I do not know why matlab showed the first 2 solution you have there?

--Nasser

workaholic <liuauto@gmail.com> wrote in message <a91a6a92-9a27-43ba-a25d-aa2b62a834b2@g18g2000yqk.googlegroups.com>...
> consider the differential equation:
>
> dsolve('Dx = x^2 -x')
>
> ans =
>
> 0
> 1
> -1/(exp(C3 + t) - 1)
>
> I think it neglects another solution that is 1/( 1 + exp(t +c)), which
> requires the value of x lies within [0,1]. Is there something wrong
> with the algorithm?
- - - - - - - - - - -
  Yes, 'dsolve' neglected the possibility that x could lie in the interval [0,1]. At the step

 int(1/(x-1) - 1/x) = t + C

it gave the solution

 log(x-1) - log(x) = t + C .

In reality there are three cases: 1) x > 1, 2) 0 < x < 1, and 3) x < 0. The three respective integrations should yield;

 log(x-1) - log(x) = log((x-1)/x) = t + C
 log(1-x) - log(x) = log((1-x)/x) = t + C
 log(1-x) - log(-x) = log((x-1)/x) = t + C

Thus cases 1) and 3) give rise to the same expression but case 2) is different. 1) and 3) lead to

 x = 1/(1-exp(t+C))

while 2) yields

 x = 1/(1+exp(t+C))

which, as you say, 'dsolve' missed. Both solutions as well as the x = 1 solution are subsumed in the single expression x = 1/(1+K*exp(t)). The x = 0 solution comes from letting K approach infinity.

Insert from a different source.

Computed values

With DFT (r2SCAN), we obtain for LiAu2 (space group P-3m1) (remark: without LO-TO splitting) a highest phonon wavenumber at q = 0 (without LO–TO splitting) of 405 cm-1. Calculations on Na2La2Ti3O10 (space group I4/mmm) (+1.5% biaxial strain in the (001) plane) with DFT-PBEsol yield a lattice parameter a of 3.886 Å, a c of 28.09 Å, a mass per unit volume of 4.911 g cm⁻³, a nearest-neighbor distance averaged over all atoms of 2.005 Å, a shortest O nearest-neighbour distance of 1.738 Å and a largest O–ligand distance in the first coordination shell of 1.982 Å. Experimentally, unstrained Na2La2Ti3O10 (I4/mmm) has a = 3.836, c = 28.538 Å (powder XRD). Calculations on Fe4P (space group Pm-3m) with revPBE yield a DOS within ~0.2 eV of E_F of 1.041 states/eV per atom, a spin polarization P close to the Fermi level of -62.17 % and a largest local magnetic moment (spin contribution) of 3.129 μ_B. Calculations on rock-salt TiN (ε_[001] = -1%, uniaxial) with rSCAN yield an average volume per atom of 9 Å³ per atom. In the lab, unstrained TiN (Fm-3m) shows a volume of 9.49 Å³/atom (diffraction). With DFT-PBEsol, we obtain for TiNbO4 (space group Cmmm) (remark: doubtful: it includes the strain energy of another functional's geometry) a relative energy vs. the P-421m polymorph of -9.01 meV atom⁻¹. With r2SCAN+D3(BJ), we obtain for SiO2 (space group I-42d) an average volume per atom of 14 Å³ per atom. In experiments on SiO2 (P3221), the volume is 12.55 Å³/atom (diffraction). With DFT-PBE, we obtain for FeCoPt (space group Imm2) a DOS within ~0.2 eV of E_F of 1.087 states/eV per atom, an average v_F of 2.761 10⁵ m/s, a spin polarization P close to the Fermi level of -64.40 % and a largest local magnetic moment (spin contribution) of 2.713 μ_B. With PET-OMAD-S (machine-learned potential), we obtain for Ti3Mo3C4Si2 (space group P3m1) (+1.6% (0001) biaxial strain) an average volume per atom of 12 Å³ per atom. With rigid-ion Morse (force field), we obtain for ZrSi3O8 (space group P3) an average volume per atom of 19 Å³ per atom. Calculations on GaAlCO (space group P3m1) with DFT-PBEsol yield a formation energy per atom of -0.9 eV/atom. Calculations on VNb2WC4 (space group Pmm2) with DFT (LDA) yield a calculated VBM–CBM gap of 0.0 eV. With DFT-PBEsol, we obtain for CoFe (space group Cmmm) an average volume per atom of 11 Å³ per atom. In experiments on CoFe (Pm-3m), the volume is 11.66 Å³/atom (diffraction). Calculations on wurtzite AlSb (space group P63mc) (started as Cmc21) with DFT-PBE yield an average volume per atom of 30 Å³ per atom. In experiments on AlSb (F-43m), the volume is 28.86 Å³/atom (diffraction). With AM05, we obtain for calcite-type ScBO3 a calculated VBM–CBM gap of 4.3 eV. Calculations on WMoSe2Te2 (space group P-6m2) (+2.25% uniaxial strain along [1-100]) with PBE+rVV10L yield an electron effective mass m* of 0.48 m0. With GLLB-SC, we obtain for SrZnO2 (space group P3m1) (at 0.5 GPa) a calculated direct band gap of 3.389 eV. In the lab, SrZnO2 (Pnma) shows a band gap of 3.95 eV (nanostructure, optical absorption edge). With PBE+D3(BJ), we obtain for SnZnO2 (space group P21/m) an electron effective mass m* of 0.39 m0. With SevenNet-0 (machine-learned potential), we obtain for Al4Sb3P (space group P-43m) (P-43m order) an average volume per atom of 27 Å³ per atom. Calculations on Ag4VF7 (space group Cm) with PBE+U yield an average volume per atom of 19 Å³ per atom. With RPBE, we obtain for MgGeN2 (space group P3m1) (+3% (0001) biaxial strain) an average volume per atom of 14 Å³ per atom. Calculations on Mo2SSe3 (space group P-6m2) with MS2 yield an electron effective mass m* of 0.67 m0. Calculations on Ga5P2As3 (space group R3m) ((0001) plane strained biaxially by -4.5%, remaining dimensions unchanged) with DFT-PBE yield a calculated VBM–CBM gap of 0.9 eV. In experiments on unstrained GaAs0.6P0.4 (alloy, F-43m), the band gap is 1.91 eV (300 K). With PET-OMat-S+D3(BJ) (machine-learned potential), we obtain for In3GaTe4 (space group P3m1) a bulk modulus B of 25 GPa. With DFT-PBEsol, we obtain for AuBSi (space group P63/mmc) a lattice parameter a of 3.447 Å, a mass per unit volume of 9.521 g cm⁻³ and a nearest-neighbor distance averaged over all atoms of 2.267 Å.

According to DFT (PBEsol), scandium monoselenide [P-6m2] has a near-Fermi-level density of states (DOS, window half-width ≈ 0.2 eV) of 1.361 states/eV per atom, a mean Fermi velocity ⟨v_F⟩ of 2.312 10⁵ m/s, an isotropically averaged Drude plasma energy of 3.782 eV, an intraband plasma frequency ω_p (E ∥ ab) of 3.946 eV, a c-axis Drude plasma frequency of 3.429 eV and an orientation-averaged ρλ product of 10.24 10⁻¹⁶ Ω m². According to r2SCAN meta-GGA, NbPt3 intermetallic [Pm-3m] (+1% biaxial strain in the (001) plane) has a near-Fermi-level density of states (DOS, window half-width ≈ 0.2 eV) of 1.285 states/eV per atom, a mean Fermi velocity ⟨v_F⟩ of 2.517 10⁵ m/s, an E_strained − E_unstrained of 2.903 meV per atom and an avg. in-plane stress (+ = tension) of 2.873 GPa. According to r2SCAN meta-GGA, CaLa2Ga3 intermetallic [P4/mmm] has a near-Fermi-level density of states (DOS, window half-width ≈ 0.2 eV) of 0.679 states/eV per atom. According to r2SCAN meta-GGA, the magnesium palladium antimonide Mg2Pd3Sb [P-3m1] has a near-Fermi-level density of states (DOS, window half-width ≈ 0.2 eV) of 0.327 states/eV per atom. According to r2SCAN meta-GGA, PdAu2AgIn intermetallic [P3m1] (on the lattice of CoAu2AgIn) has a near-Fermi-level density of states (DOS, window half-width ≈ 0.2 eV) of 0.322 states/eV per atom. According to r2SCAN meta-GGA, NbPd2Al intermetallic [P4/mmm] has a near-Fermi-level density of states (DOS, window half-width ≈ 0.2 eV) of 0.570 states/eV per atom and a mean Fermi velocity ⟨v_F⟩ of 4.896 10⁵ m/s. According to r²SCAN-L, ScMn5 intermetallic [F-43m] (remark: not the ground state) has a near-Fermi-level density of states (DOS, window half-width ≈ 0.2 eV) of 1.282 states/eV per atom, a spin polarization around the Fermi energy of -60.48 % and a largest local spin magnetic moment μ_spin of 4.006 Bohr magnetons. According to OFR2, cubic perovskite barium ruthenium trioxide [Pm-3m] (remark: doubtful) has a near-Fermi-level density of states (DOS, window half-width ≈ 0.2 eV) of 0.428 states/eV per atom and a largest local spin magnetic moment μ_spin of 1.277 Bohr magnetons. According to WC, C11b Ti2Pd (-1.5% biaxial strain in the (110) plane) has a near-Fermi-level density of states (DOS, window half-width ≈ 0.2 eV) of 0.619 states/eV per atom and a mean Fermi velocity ⟨v_F⟩ of 4.184 10⁵ m/s. At the TM level, the tantalum zirconium carbide Ta3ZrC4 [P-6m2] shows a near-Fermi-level density of states (DOS, window half-width ≈ 0.2 eV) of 0.437 states/eV per atom. According to r²SCAN+D3(BJ), HgSbP [Cm] (-1.6% uniaxial strain along [010]) has a near-Fermi-level density of states (DOS, window half-width ≈ 0.2 eV) of 0.050 states/eV per atom, an E_strained − E_unstrained of 1.305 meV per atom and a uniaxial stress (+ tensile, − compressive) of -0.989 GPa. According to optB88-vdW, W2PtPd3 [Pmm2] has a near-Fermi-level density of states (DOS, window half-width ≈ 0.2 eV) of 0.600 states/eV per atom. According to vdW-DF-C09, In3GaP3Bi [Pmm2] has a near-Fermi-level density of states (DOS, window half-width ≈ 0.2 eV) of 0.047 states/eV per atom. At the DFT-LDA level, the thallium rubidium sulfide Tl3RbS2 [P-4m2] (at 0.5 GPa) shows a near-Fermi-level density of states (DOS, window half-width ≈ 0.2 eV) of 0.061 states/eV per atom. At the HSE06 hybrid DFT level, MoAgNi2 intermetallic [I-4m2] shows a near-Fermi-level density of states (DOS, window half-width ≈ 0.2 eV) of 0.544 states/eV per atom, a mean Fermi velocity ⟨v_F⟩ of 4.059 10⁵ m/s, an isotropic shear modulus μ (Hill approximation) of 51.10 GPa, a polycrystalline Young's modulus (Hill) of 141.7 GPa, a stiffness matrix element C11 of 256.9 GPa and a stiffness matrix element C12 of 221.8 GPa. At the r²SCAN+rVV10 level, VMn2 intermetallic [C2/m] (on the lattice of VMo2) (remark: doubtful) shows a near-Fermi-level density of states (DOS, window half-width ≈ 0.2 eV) of 0.634 states/eV per atom, a spin polarization around the Fermi energy of -30.91 % and a largest local spin magnetic moment μ_spin of 3.576 Bohr magnetons. According to WC, TaRuPtNi intermetallic [Pmmm] has a near-Fermi-level density of states (DOS, window half-width ≈ 0.2 eV) of 0.785 states/eV per atom and a mean Fermi velocity ⟨v_F⟩ of 2.798 10⁵ m/s. According to r2SCAN meta-GGA, moly disilicide [P4/mmm] has a near-Fermi-level density of states (DOS, window half-width ≈ 0.2 eV) of 0.580 states/eV per atom, an isotropically averaged Drude plasma energy of 7.412 eV, an intraband plasma frequency ω_p (E ∥ ab) of 6.862 eV, a c-axis Drude plasma frequency of 8.405 eV, an orientation-averaged ρλ product of 7.294 10⁻¹⁶ Ω m² and a resistivity–mean free path product in the basal plane of 8.610 10⁻¹⁶ Ω m². At the HSE06 hybrid DFT level, Sn2C3Si3 [R3m] shows a near-Fermi-level density of states (DOS, window half-width ≈ 0.2 eV) of 0.193 states/eV per atom. At the rVV10 level, Cr4Ru [I4/m] (+1% biaxial strain in the (001) plane) shows a near-Fermi-level density of states (DOS, window half-width ≈ 0.2 eV) of 1.203 states/eV per atom. According to optB88-vdW, MgZr3 intermetallic [Cmcm] has a near-Fermi-level density of states (DOS, window half-width ≈ 0.2 eV) of 1.199 states/eV per atom. According to DFT (PBEsol), BaMg2Cu2 intermetallic [I4/mmm] (-1.5% uniaxial strain along [001]) has a near-Fermi-level density of states (DOS, window half-width ≈ 0.2 eV) of 0.580 states/eV per atom and a uniaxial stress (+ tensile, − compressive) of -0.469 GPa. At the r2SCAN meta-GGA level, NiAs-type IrSn (at 3 GPa) shows a near-Fermi-level density of states (DOS, window half-width ≈ 0.2 eV) of 0.354 states/eV per atom and a mean Fermi velocity ⟨v_F⟩ of 8.554 10⁵ m/s. According to AM05, the rubidium tantalum fluoride RbTaF3 [Pm-3m] (-2.25% biaxial strain in the (001) plane, other dimensions held) has a near-Fermi-level density of states (DOS, window half-width ≈ 0.2 eV) of 1.020 states/eV per atom.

  The reality is that for each of the separate ranges of x, there is only one family of solutions as described above, obtained by shifts left or right along the t axis. The two constant solutions are derived from extreme shifts left or right.

  Congratulations to 'dsolve' for providing for the extremes; raspberries for missing the entire solution family between 0 and 1. Take comfort - there is still a need for us mere human beings to straighten out the machines' errors.

Roger Stafford